### Problem to work on
The forum thread on partial URL search in Elasticsearch suggests splitting a query string such as "user=who&pw=no" into several tokens at index time. Explain in one or two sentences what advantage the thread gives for doing this.

Reputation: 1501
I am using elasticsearch to build the index of URLs.
I extracted one URL into 3 parts which is "domain", "path", and "query".
For example: testing.com/index.html?user=who&pw=no
will be separated into
domain = testing.com
path = index.html
query = user=who&pw=no
There is problems when I wanted to partial search domain in my index such as "user=who" or "ing.com".
Is it possible to use "Analyzer" when I search even I didn't use "Analyzer" when indexing?
How can I do partial search based on the analyzer ?
Thank you very much.
Upvotes: 2
Views: 3541
Reputation: 1
Trick with query string is split string like "user=who&pw=no"
to tokens ["user=who&pw=no", "user=who", "pw=no"]
at index time. That allows you to make easily queries like "user=who"
. You could do this with pattern_capture token filter, but there may be better ways to do this as well.
You can also make hostname and path more searchable with path_hierarchy tokenizer, for example "/some/path/somewhere"
becomes ["/some/path/somewhere", "/some/path/", "/some"]
. You can index also hostname with with path_hierarchy hierarcy tokenizer by using setting reverse: true
and delimiter: "."
. You may also want to use some stopwords-filter to exclude top-level domains.
Upvotes: -1
Reputation: 3400
2 approaches:
"query": {
"query_string": {
"query": "*ing.com",
"default_field": "domain"
}
}
Index Settings
"settings" : {
"analysis" : {
"analyzer" : {
"my_ngram_analyzer" : {
"tokenizer" : "my_ngram_tokenizer"
}
},
"tokenizer" : {
"my_ngram_tokenizer" : {
"type" : "nGram",
"min_gram" : "1",
"max_gram" : "50"
}
}
}
}
Mapping
"properties": {
"domain": {
"type": "string",
"index_analyzer": "my_ngram_analyzer"
},
"path": {
"type": "string",
"index_analyzer": "my_ngram_analyzer"
},
"query": {
"type": "string",
"index_analyzer": "my_ngram_analyzer"
}
}
Querying
"query": {
"match": {
"domain": "ing.com"
}
}
Upvotes: 6

### Information shown
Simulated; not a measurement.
{"formula": "Y6TaO12", "space_group": "R-3", "property": "altermagnetism and spin splitting", "method": {"name": "r²SCAN", "program": "dft", "known_error": "Its classing of a given order agreed with a second analysis for all 137 antiferromagnets in our tests, so it is as sure as the calculated order and structure."}, "notes": ["These values belong to the calculated collinear order, which may well not be the real one, and another order would have others.", "The values leave out spin–orbit coupling.", "The remaining notes are on the crystal's structure and ground state.", "Where the moments lie on non-metals, the gap in r²SCAN can be far narrower than a hybrid functional's.", "r²SCAN can choose the wrong magnetic order, or give one to a crystal that really has none."], "caution": "The crystal's structure or ground state is in some doubt; see the notes after the results.", "structure": {"cell": {"a": 9.79, "c": 9.299}, "sites": [["Y", "18f", 0.0513, 0.2607, 0.6499], ["Ta", "3a", 0, 0, 0], ["O", "18f", 0.04, 0.2255, 0.3996], ["O", "18f", 0.0403, 0.1919, 0.8891]], "relaxed_in": "r²SCAN", "starting_structure": "a calculated one from the Alexandria database"}, "values": {"is_altermagnet": false, "largest_spin_moment_within_a_sphere_μB": 0.41}, "ground_state": {"method": "r²SCAN", "program": "dft", "energy_above_hull_meV_per_atom": 20, "magnetic_order": "antiferromagnetic"}, "notes_on_the_results": {"notes": ["In the calculated order, spins are parallel out to 4.49 Å, and opposed in all of the O1–O1 pairs at 5.64 Å and in none at 6.10 Å. An element's sites are numbered as they come in the structure. The real crystal's pattern can be another.", "It isn't an altermagnet, since a translation takes one spin's atoms to the other's, which makes the two spins' bands the same at every k-point. None of the orders that were searched is one.", "The remaining notes are on the crystal's structure and ground state.", "In its magnetic order, a distortion strains the crystal by up to 2.1% and shifts atoms by up to 0.08 Å, which is averaged out in the structure that is given."]}}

### Solution
Splitting the string at index time into the tokens "user=who&pw=no", "user=who" and "pw=no" makes it easy to run queries like "user=who".